Saturday, August 20, 2011

Alaska and Denali: Where the Word "BIG" is Redefined




 




 Only 20% of Denali National Park visitors will actually see "the high one."  We were a bit disappointed, therefore,  to join the majority of visitors, but what we did see was enough to leave an indelible imprint on our understanding of that vast space called Alaska.   Private vehicles are for the most part forbdden on the single park road in Denali and that road is open only during the short intense summers.  For most of the rest of the year dog sled patrols remain the only human on-ground intrusion.

Our motorized traverse of the Denali Tuntra, courtesy of the Nationl Park Service,  began with an early morning pickup at our hotel by a mustard colored  converted school bus.


 Our guide and driver (Sarah) was a cheerful articulate school teacher, who also cleaned our windows at every stop.  

About thirteen miles of pleasant blacktop ended at a bridge over the Savage River and a brief stop at the Ranger Station there.  "The High One", we were told was somewhere beyond those clouds.



From the Savage River you do take off into the tundra.


Our first stop, about fifteen miles later, was at Igloo Creek.  We saw some arctic ground squirrels closeup



and our first of many Dall sheep literally silhouetted on the tip of Igloo Mountain.  They must have suction cups for feet. 

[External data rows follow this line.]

Relaxed surfaces of Mg2Sn2AsP3 (C2)

Miller indices refer to the conventional cell with roughly a = 13.1 Å, b = 6.0 Å, c = 6.0 Å, beta = 116.9°. A slab's termination, or an adsorbate's site, needn't be the most stable one. Unless it was free, the lattice is the bulk crystal's, which may come from another functional.

A (100) slab (6 As, 12 Mg, 18 P and 12 Sn atoms), relaxed in r2SCAN+rVV10 with the first 28 atoms held:
48
Lattice="5.9495 0 0 0 11.8221 0 0 0 31.657" pbc="T T F"
Mg 4.525 2.962 11.448
Mg 4.525 8.873 11.448
Sn 1.482 0.066 11.486
Sn 1.482 5.977 11.486
P 0.02 1.51 12.939
As 2.995 4.451 12.939
P 0.02 7.421 12.939
As 2.995 10.362 12.939
Sn 4.508 0.066 14.392
Mg 1.465 2.962 14.43
Sn 4.508 5.977 14.392
Mg 1.465 8.873 14.43
P 3.04 1.531 15.824
P 5.945 4.486 15.833
P 3.04 7.442 15.824
P 5.945 10.397 15.833
Mg 1.571 0.006 17.227
Mg 1.571 5.917 17.227
Sn 4.478 3.022 17.265
Sn 4.478 8.933 17.265
As 0.041 1.495 18.718
P 3.016 4.466 18.718
As 0.041 7.406 18.718
P 3.016 10.377 18.718
Mg 4.46 0.006 20.209
Sn 1.554 3.022 20.171
Mg 4.46 5.917 20.209
Sn 1.554 8.933 20.171
As 5.291 8.15 7
P 3.55 9.704 7.113
Sn 1.508 8.886 8.489
Mg 4.727 6.287 8.741
Sn 2.245 3.69 8.819
Mg 4.19 11.419 8.812
P 2.922 1.518 9.938
P 0.081 4.46 9.979
P 2.9 7.399 10.052
P 0.142 10.385 10.053
P 0.136 4.444 21.605
P 2.894 7.43 21.604
P 2.955 1.504 21.678
P 0.115 10.384 21.719
Sn 0.791 0.734 22.838
Mg 4.797 8.463 22.844
Mg 4.259 3.332 22.916
Sn 1.528 5.93 23.168
P 5.435 6.749 24.544
As 3.694 5.194 24.656

A (100) slab (6 As, 12 Mg, 18 P and 12 Sn atoms), relaxed in r2SCAN+rVV10:
48
Lattice="5.9111 0 0 0 11.899 0 0 0 31.6653" pbc="T T F"
P 2.042 0.811 7.104
P 3.71 2.246 7.119
Sn 5.826 1.509 8.509
Mg 3.213 4.1 8.738
Sn 0.65 6.636 8.735
Mg 2.652 10.941 8.762
As 1.353 8.918 9.828
P 4.412 5.978 9.972
P 4.507 0.007 10.108
As 1.302 3.082 10.116
Mg 2.933 7.474 11.427
Mg 2.92 1.475 11.486
Sn 5.829 10.349 11.515
Sn 5.739 4.555 11.605
P 1.405 6.019 12.93
P 1.421 11.843 12.902
P 4.302 3.032 12.977
P 4.338 8.925 12.957
Mg 5.888 1.53 14.292
Sn 2.816 4.495 14.38
Mg 5.874 7.521 14.382
Sn 2.873 10.418 14.387
As 4.408 0.041 15.833
P 1.394 2.99 15.808
As 4.356 5.99 15.833
P 1.394 8.991 15.858
Sn 2.873 1.563 17.278
Mg 5.874 4.46 17.283
Sn 2.816 7.485 17.285
Mg 5.888 10.451 17.374
P 4.338 3.056 18.708
P 1.405 5.961 18.735
P 4.302 8.949 18.689
P 1.421 0.138 18.764
Sn 5.739 7.426 20.06
Sn 5.829 1.632 20.151
Mg 2.933 4.507 20.238
Mg 2.92 10.506 20.18
As 1.302 8.899 21.549
P 4.507 0.075 21.557
P 4.412 6.003 21.693
As 1.353 3.063 21.838
Mg 2.652 1.04 22.903
Sn 0.65 5.344 22.93
Mg 3.213 7.881 22.928
Sn 5.826 10.472 23.157
P 3.71 9.734 24.546
P 2.042 11.169 24.561

A (100) slab (3 As, 6 Mg, 9 P and 6 Sn atoms), relaxed in r2SCAN+rVV10 with the first 12 atoms held:
24
Lattice="5.9111 0 0 0 5.9495 0 0 0 30.204" pbc="T T F"
Mg 2.949 4.525 11.448
Sn 5.845 1.482 11.486
P 4.401 0.02 12.939
As 1.46 2.995 12.939
Mg 2.949 1.465 14.43
Sn 5.845 4.508 14.392
P 4.38 3.04 15.824
P 1.425 5.945 15.833
Mg 5.905 1.571 17.227
Sn 2.889 4.478 17.265
As 4.416 0.041 18.718
P 1.445 3.016 18.718
As 3.706 5.203 7.24
P 2.085 3.656 7.367
Sn 2.898 1.5 8.583
Mg 5.891 4.429 8.6
P 1.37 0.075 10.034
P 4.429 2.915 10.043
Sn 2.898 1.592 20.165
Mg 0.046 4.463 20.218
P 1.424 0.138 21.646
P 4.508 2.885 21.62
Mg 3.399 4.892 22.496
Sn 5.44 1.023 23.111

A (11-1) slab (3 As, 6 Mg, 9 P and 6 Sn atoms), relaxed in r2SCAN+rVV10 with the first 8 atoms held:
24
Lattice="7.1316 0 0 -2.2173 6.7961 0 0 0 24.853" pbc="T T F"
P 5.36 2.466 11.403
Mg 0.605 3.359 11.445
P 0.721 5.899 11.353
Sn 3.096 6.74 11.354
P 1.816 2.481 13.489
Sn 4.198 3.295 13.48
As 4.28 5.887 13.5
Mg -0.392 6.743 13.474
P 5.252 2.623 6.907
P 0.544 5.961 7.108
Mg 5.069 0.203 7.558
Sn 0.225 3.529 7.587
Mg 4.362 3.357 9.193
As 1.888 2.543 9.286
P 4.29 5.896 9.303
Sn -0.465 6.742 9.271
P 5.409 2.459 15.526
Sn 0.648 3.331 15.573
P 0.74 5.862 15.61
Mg 3.137 6.716 15.754
Sn 1.335 0.036 17.233
Mg 4.014 3.558 17.289
As 1.638 2.536 17.852
P 4.16 5.953 17.976

A (30-1) slab (5 As, 10 Mg, 15 P and 10 Sn atoms), relaxed in r2SCAN+rVV10:
40
Lattice="5.9111 0 0 0 16.6177 0 0 0 22.7297" pbc="T T F"
P 1.44 2.052 6.939
As 1.416 6.118 6.984
P 1.583 14.481 6.952
P 1.505 10.162 7.154
Mg 0.325 12.419 7.45
Mg 0.247 16.501 7.507
Sn 0.246 3.937 7.761
Sn 0.181 8.189 7.807
Mg 2.787 1.938 9.121
Sn 2.705 14.462 9.128
As 4.319 12.38 9.195
P 4.256 16.472 9.199
Mg 2.817 6.059 9.317
Sn 2.833 10.278 9.304
P 4.278 4.009 9.386
P 4.239 8.168 9.415
Mg 5.842 12.33 11.299
P 1.358 14.43 11.319
Sn 5.716 16.438 11.251
As 1.383 1.897 11.365
P 1.358 5.981 11.41
Mg 5.842 8.081 11.431
P 1.366 10.206 11.365
Sn 5.716 3.974 11.479
P 4.239 12.244 13.315
P 4.278 16.402 13.344
Sn 2.833 10.133 13.425
Mg 2.817 14.352 13.412
P 4.256 3.939 13.531
As 4.319 8.032 13.534
Mg 2.787 1.856 13.608
Sn 2.705 5.949 13.601
Sn 0.181 12.222 14.922
Sn 0.246 16.475 14.968
Mg 0.247 3.91 15.223
Mg 0.325 7.993 15.279
P 1.505 10.25 15.575
As 1.416 14.293 15.745
P 1.44 1.741 15.79
P 1.583 5.93 15.777

A (001) slab (6 As, 12 Mg, 18 P and 12 Sn atoms), relaxed in r2SCAN+rVV10 with the first 22 atoms held:
48
Lattice="7.1316 0 0 2.2322 10.7591 0 0 0 30.2122" pbc="T T F"
Mg 0.62 0.289 11.774
Mg 5.301 5.669 11.774
As 1.845 2.483 12.457
As 6.527 7.863 12.457
Mg 4.304 1.967 13.141
Mg 1.855 7.347 13.141
P 5.418 4.149 13.811
P 2.968 9.528 13.811
Sn 7.793 3.621 14.466
Sn 5.344 9.001 14.466
P 4.296 0.368 15.106
P 1.846 5.748 15.106
Sn 4.228 5.245 15.746
Sn 8.91 10.625 15.746
P 0.707 2.004 16.401
P 5.389 7.384 16.401
Mg 3.084 1.411 17.071
Mg 7.766 6.791 17.071
As 4.31 3.605 17.755
As 8.992 8.985 17.755
Mg 6.769 3.089 18.438
Mg 4.319 8.469 18.438
As 3.578 5.622 7.375
Mg 6.065 6.344 8.278
P 7.517 8.448 8.326
Mg 1.491 1.476 8.436
P 3.296 3.512 8.505
Sn 5.731 2.368 9.001
Sn 2.696 7.668 9.045
P 4.012 9.951 9.626
P 6.643 4.572 9.919
Sn 6.455 9.495 10.373
Sn 1.903 4.271 10.583
P 5.329 0.899 11.075
P 2.987 6.401 11.195
P 7.941 5.277 18.996
P 5.271 10.712 19.131
Sn 7.631 10.095 19.74
Sn 3.113 4.747 19.753
P 6.584 1.471 20.389
P 4.517 6.766 20.526
Sn 7.05 6.298 21.085
Sn 1.777 0.728 21.276
Mg 3.174 8.549 21.706
P 2.657 3.232 21.822
P 7.798 8.612 21.8
Mg 5.638 3.106 22.028
As 7.93 4.409 22.867

A (210) slab (5 As, 10 Mg, 15 P and 10 Sn atoms), relaxed in r2SCAN+rVV10 with the first 8 atoms held:
40
Lattice="5.9495 0 0 0.0409 16.5333 0 0 0 22.6655" pbc="T T F"
Sn 4.478 0.771 11.292
P 3.016 2.82 11.322
P 2.991 6.971 11.31
Mg 4.566 8.969 11.307
As 3.036 11.076 11.332
Sn 4.549 13.183 11.304
P 3.081 15.231 11.304
Mg 4.46 4.9 11.373
As 2.849 15.378 6.814
P 2.985 2.904 6.982
P 2.778 11.17 6.972
P 2.885 6.981 7.084
Mg 4.135 9.178 7.535
Mg 4.116 13.19 7.533
Sn 4.13 0.769 7.622
Sn 4.133 4.949 7.713
Sn 1.588 11.165 9.111
Mg 1.604 2.769 9.199
Sn 1.55 7.11 9.22
P 0.068 9.113 9.228
P 0.069 13.198 9.234
Mg 1.601 15.236 9.183
P 0.044 0.783 9.267
As 0.141 4.916 9.318
P 0.152 8.992 13.344
As 0.039 0.715 13.433
P 0.077 4.839 13.376
Sn 1.535 6.865 13.389
P 0.095 13.139 13.351
Sn 1.617 2.8 13.484
Mg 1.562 11.094 13.499
Mg 1.663 15.169 13.451
Sn 4.206 9.016 14.902
Sn 4.162 13.196 14.964
Mg 4.007 0.705 15.15
Mg 4.193 4.717 15.108
As 2.873 6.96 15.645
P 2.756 2.787 15.655
P 3.062 11.054 15.655
P 2.885 15.054 15.714

A (101) slab (5 As, 10 Mg, 15 P and 10 Sn atoms), relaxed in r2SCAN+rVV10:
40
Lattice="5.9111 0 0 0 16.5591 0 0 0 22.6682" pbc="T T F"
As 1.257 14.703 6.776
P 1.383 10.457 6.917
P 1.379 2.411 7.1
P 1.466 6.425 7.064
Mg 2.628 12.618 7.416
Mg 2.635 0.192 7.454
Sn 2.589 8.572 7.718
Sn 2.65 4.405 7.797
P 4.507 12.691 9.134
Sn 0.12 14.727 9.057
P 4.496 0.212 9.166
Sn 0.013 2.259 9.223
Mg 0.153 10.671 9.163
Mg 0.11 6.424 9.298
P 4.536 4.373 9.366
As 4.548 8.537 9.37
Mg 3.027 0.194 11.22
Sn 3.022 12.699 11.175
P 1.501 14.724 11.23
As 1.541 2.372 11.334
P 1.539 10.651 11.334
Mg 3.027 4.55 11.448
P 1.501 6.579 11.438
Sn 3.022 8.603 11.493
P 4.536 0.371 13.302
As 4.548 12.765 13.298
Sn 0.013 2.485 13.445
Mg 0.11 14.878 13.37
P 4.496 4.532 13.502
P 4.507 8.611 13.534
Mg 0.153 10.631 13.505
Sn 0.12 6.575 13.612
Sn 2.65 0.338 14.871
Sn 2.589 12.73 14.951
Mg 2.635 4.551 15.214
Mg 2.628 8.685 15.252
P 1.379 2.333 15.569
P 1.466 14.878 15.604
P 1.383 10.845 15.751
As 1.257 6.6 15.892

A (40-1) slab (8 As, 16 Mg, 24 P and 16 Sn atoms), relaxed in r2SCAN+rVV10 with the first 22 atoms held:
64
Lattice="5.9111 0 0 0 21.2983 0 0 0 27.2345" pbc="T T F"
Mg 2.949 1.131 11.534
Mg 5.905 11.78 11.534
P 4.401 3.153 12.003
P 1.445 13.802 12.003
Mg 2.949 5.176 12.472
Mg 5.905 15.825 12.472
P 4.38 7.256 12.788
P 1.425 17.905 12.788
Sn 2.889 9.245 13.218
Sn 5.845 19.894 13.218
As 1.46 0.655 13.617
As 4.416 11.304 13.617
Sn 5.845 2.714 14.017
Sn 2.889 13.363 14.017
P 1.425 4.703 14.447
P 4.38 15.352 14.447
Mg 5.905 6.783 14.763
Mg 2.949 17.432 14.763
P 1.445 8.805 15.232
P 4.401 19.454 15.232
Mg 2.949 0.179 15.7
Mg 5.905 10.828 15.7
Sn 5.296 13.458 7.392
As 3.479 20.34 7.468
P 4.396 3.657 7.842
P 1.599 14.612 7.864
Sn 3.058 1.553 8.171
P 4.622 8.065 8.517
Mg 0.64 16.809 8.531
Mg 3.336 5.919 8.611
P 1.814 19.15 8.662
Mg 5.705 20.613 9.146
Mg 3.258 9.922 9.441
P 4.421 12.226 9.51
P 1.152 1.416 9.696
Sn 5.81 3.573 9.96
Sn 2.903 14.199 9.974
As 1.436 5.618 10.346
As 4.509 16.351 10.264
Sn 5.765 7.705 10.673
Sn 2.949 18.396 10.833
P 1.414 9.677 11.183
P 4.403 20.366 11.258
P 1.447 12.891 15.977
P 4.369 2.281 16.051
Sn 5.905 14.861 16.401
Sn 2.81 4.254 16.561
As 4.392 6.34 16.888
As 1.553 16.905 16.971
Sn 2.855 8.385 17.275
Sn 5.858 19.057 17.26
P 4.107 10.542 17.538
P 1.465 21.031 17.725
Mg 0.302 2.036 17.793
Mg 2.75 12.644 18.089
Mg 0.38 6.039 18.623
P 4.77 14.106 18.572
P 1.666 3.893 18.717
Mg 3.595 16.448 18.704
Sn 0.103 10.405 19.064
P 1.441 8.302 19.392
P 4.555 18.645 19.37
As 0.523 12.917 19.766
Sn 2.341 19.799 19.843

A (201) slab (8 As, 16 Mg, 24 P and 16 Sn atoms), relaxed in r2SCAN+rVV10 with the first 22 atoms held:
64
Lattice="5.9111 0 0 0 21.2296 0 0 0 27.2763" pbc="T T F"
Mg 2.949 1.462 11.601
Mg 5.905 12.076 11.601
As 4.416 9.981 12.019
As 1.46 20.596 12.019
Mg 5.905 7.885 12.436
Mg 2.949 18.5 12.436
P 4.38 5.89 12.813
P 1.425 16.504 12.813
Sn 5.845 3.879 13.215
Sn 2.889 14.493 13.215
P 4.401 1.861 13.638
P 1.445 12.476 13.638
Sn 2.889 10.459 14.061
Sn 5.845 21.074 14.061
P 1.425 8.448 14.463
P 4.38 19.063 14.463
Mg 2.949 6.452 14.84
Mg 5.905 17.067 14.84
As 1.46 4.357 15.258
As 4.416 14.971 15.258
Mg 2.949 2.261 15.676
Mg 5.905 12.876 15.676
P 2.31 3.34 7.527
P 1.454 20.048 7.846
P 4.19 9.146 7.919
Sn 2.739 0.948 8.221
Sn 5.093 11.495 8.319
As 1.193 15.686 8.424
As 3.994 4.634 8.578
Mg 5.351 7.093 8.64
Mg 2.6 17.852 8.67
Mg 0.17 3.127 9.098
Mg 2.708 13.796 9.328
P 1.412 11.553 9.498
P 4.683 1.069 9.703
Sn 5.904 20.122 9.937
Sn 2.778 9.464 9.961
P 1.351 7.368 10.341
P 4.442 18.128 10.368
Sn 0.045 16.08 10.688
Sn 2.867 5.386 10.854
P 4.403 14.101 11.205
P 1.391 3.433 11.257
P 4.347 10.905 16.02
P 1.447 0.236 16.072
Sn 5.823 8.951 16.423
Sn 3.001 19.487 16.588
P 4.307 6.969 16.935
P 1.487 17.44 16.908
Sn 5.733 4.874 17.315
Sn 2.948 15.445 17.339
P 1.727 13.268 17.573
P 4.368 2.784 17.778
Mg 5.664 0.541 17.948
Mg 3.126 11.211 18.178
Mg 2.396 7.245 18.636
Mg 5.556 17.715 18.607
As 1.039 9.704 18.698
As 4.149 19.881 18.852
Sn 2.137 2.843 18.957
Sn 5.695 13.389 19.056
P 1.234 5.191 19.357
P 4.409 15.52 19.43
P 5.266 10.997 19.749

A (310) slab (8 As, 16 Mg, 24 P and 16 Sn atoms), relaxed in r2SCAN+rVV10 with the first 22 atoms held:
64
Lattice="10.9882 0 0 3.1992 11.4608 0 0 0 27.2305" pbc="T T F"
P 4.861 1.715 11.616
P 6.461 7.445 11.616
Mg 7.925 5.401 12.002
Mg 9.525 11.131 12.002
As 8.723 0.59 12.438
As 10.322 6.32 12.438
Sn 11.912 4.306 12.822
Sn 13.511 10.036 12.822
P 3.253 5.18 13.222
P 4.853 10.91 13.222
Sn 4.827 3.248 13.615
Sn 6.427 8.978 13.615
P 7.15 4.117 14.044
P 8.749 9.848 14.044
Mg 8.717 2.18 14.501
Mg 10.317 7.911 14.501
P 11.08 3.046 14.843
P 12.679 8.777 14.843
Mg 1.556 1.002 15.23
Mg 3.156 6.732 15.23
As 3.953 1.921 15.666
As 5.553 7.652 15.666
P 5.675 1.566 7.629
P 6.465 6.582 7.942
Sn 3.224 1.52 8.005
P 11.207 6.242 8.149
P 9.622 0.591 8.156
Mg 8.799 5.485 8.392
Mg 10.465 11.267 8.438
Mg 1.712 4.35 8.836
As 4.704 5.393 8.967
As 5.667 10.69 9.018
Mg 3.124 10.186 9.062
Sn 7.164 8.568 9.484
Sn 5.819 3.084 9.613
P 9.515 9.484 9.973
P 8.156 3.784 10.115
Sn 9.68 1.81 10.285
Sn 11.14 7.541 10.25
P 1.021 2.788 10.806
P 2.477 8.479 10.815
Mg 2.514 0.768 11.224
Mg 4.124 6.587 11.242
Sn 7.067 5.645 16.045
Sn 8.776 11.361 16.017
P 9.41 6.546 16.519
P 7.9 0.828 16.572
Sn 10.877 4.542 16.855
Sn 12.707 10.298 16.873
P 2.287 5.256 17.108
P 4.137 10.998 17.295
Mg 3.932 3.491 17.766
Mg 5.808 8.994 17.845
Mg 9.899 8.331 18.221
P 8.077 10.124 18.167
P 6.047 4.848 18.255
Mg 7.686 2.596 18.473
Sn 2.93 7.02 18.675
Sn 0.976 1.493 18.798
As 10.173 3.353 19.105
As 12.258 9 19.155
P 5.353 6.695 19.308
Sn 5.198 0.885 19.387
P 3.093 2.164 19.853

A (10-1) slab (8 As, 16 Mg, 24 P and 16 Sn atoms), relaxed in r2SCAN+rVV10:
64
Lattice="11.5581 0 0 0 11.8221 0 0 0 26.2888" pbc="T T F"
As 0.551 8.118 7.089
P 2.202 9.723 7.106
P 7.971 9.813 7.738
P 6.609 8.276 7.852
Sn 9.76 3.216 8.369
Sn 6.771 0.29 8.573
Sn 7.802 5.971 8.636
Mg 4.106 8.951 8.562
Sn 10.292 8.835 8.863
Mg 1.684 11.347 8.88
Mg 1.119 6.348 8.971
Mg 4.844 2.509 9.089
P 8.6 1.485 9.917
P 11.548 4.337 9.942
As 5.864 4.674 9.988
P 2.872 1.409 10.16
As 5.689 10.334 10.228
P 2.928 7.46 10.272
P 8.914 7.391 10.405
P 11.456 10.486 10.363
Sn 1.407 3.001 11.539
Mg 9.808 0.073 11.623
Mg 7.27 2.962 11.554
Mg 10.328 5.789 11.663
Sn 4.339 5.947 11.685
Mg 7.264 8.821 11.692
Sn 1.431 8.96 11.697
Sn 4.255 11.805 11.788
As 11.443 1.49 13.033
P 2.896 4.405 13.041
P 8.703 4.45 13.043
P 5.768 1.516 13.103
P 5.748 7.427 13.186
P 8.62 10.316 13.248
P 2.813 10.361 13.246
As 0.073 7.401 13.256
Sn 7.261 5.894 14.501
Sn 7.177 0.036 14.604
Mg 4.252 2.91 14.597
Sn 10.085 3.049 14.592
Mg 1.188 11.7 14.626
Mg 1.708 5.984 14.666
Mg 4.246 8.873 14.735
Sn 10.109 8.912 14.75
P 2.602 1.48 15.884
P 0.06 4.575 15.926
P 8.588 1.549 16.017
As 5.827 4.423 16.06
P 8.644 7.32 16.129
P 11.526 10.249 16.347
As 5.652 10.585 16.301
P 2.916 7.396 16.372
Mg 6.672 8.42 17.2
Mg 10.397 0.437 17.318
Sn 1.224 2.924 17.426
Mg 9.832 5.436 17.409
Sn 3.714 0.06 17.653
Mg 7.41 3.04 17.727
Sn 4.745 6.201 17.716
Sn 1.756 9.127 17.92
P 4.907 2.365 18.437
P 3.545 3.902 18.551
As 10.965 2.207 19.2
P 9.314 3.812 19.183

From Igloo Creek you begin a long and torturous climb up toward Polychrome Pass.  The bright bands of color were created by volcanic magma that spilled out over other rock beds.



 The vast Murie Valley spreads out below cut by braided rivers and patches of rich vegetation and wildflowers.



The weather, as we were warned was highly changeable. We went through patches of sun, light rain, chilly winds, and even a few snow flakes, but the biggest excitement was always when someone spotted an animal.  We missed moose and wolves (along with the big mountain), but we did catch sight of Dall sheep, grizzly bears, golden eagles, and caribou.










 Across the valley and in the generally misty distance were the Alaska Range foothills. Behind that,  shrouded in clouds, were the higher peaks of the Alaska Range, the great glaciers,  and of course the elusive "high one"--Denali .




Our furthest penetration into the Denali wldeness was the Toklat River Rest Area (mile 53). 




There was time for some high jinks as we stretched.  I tried out the new antler look.




  On the return we stopped at the Polychrome Overlook and were treated to some of the best views of the day.







as well as a hillside packed with lots of arctic wildflowers.








We returned to the McKinley Lodge in the late afternoon.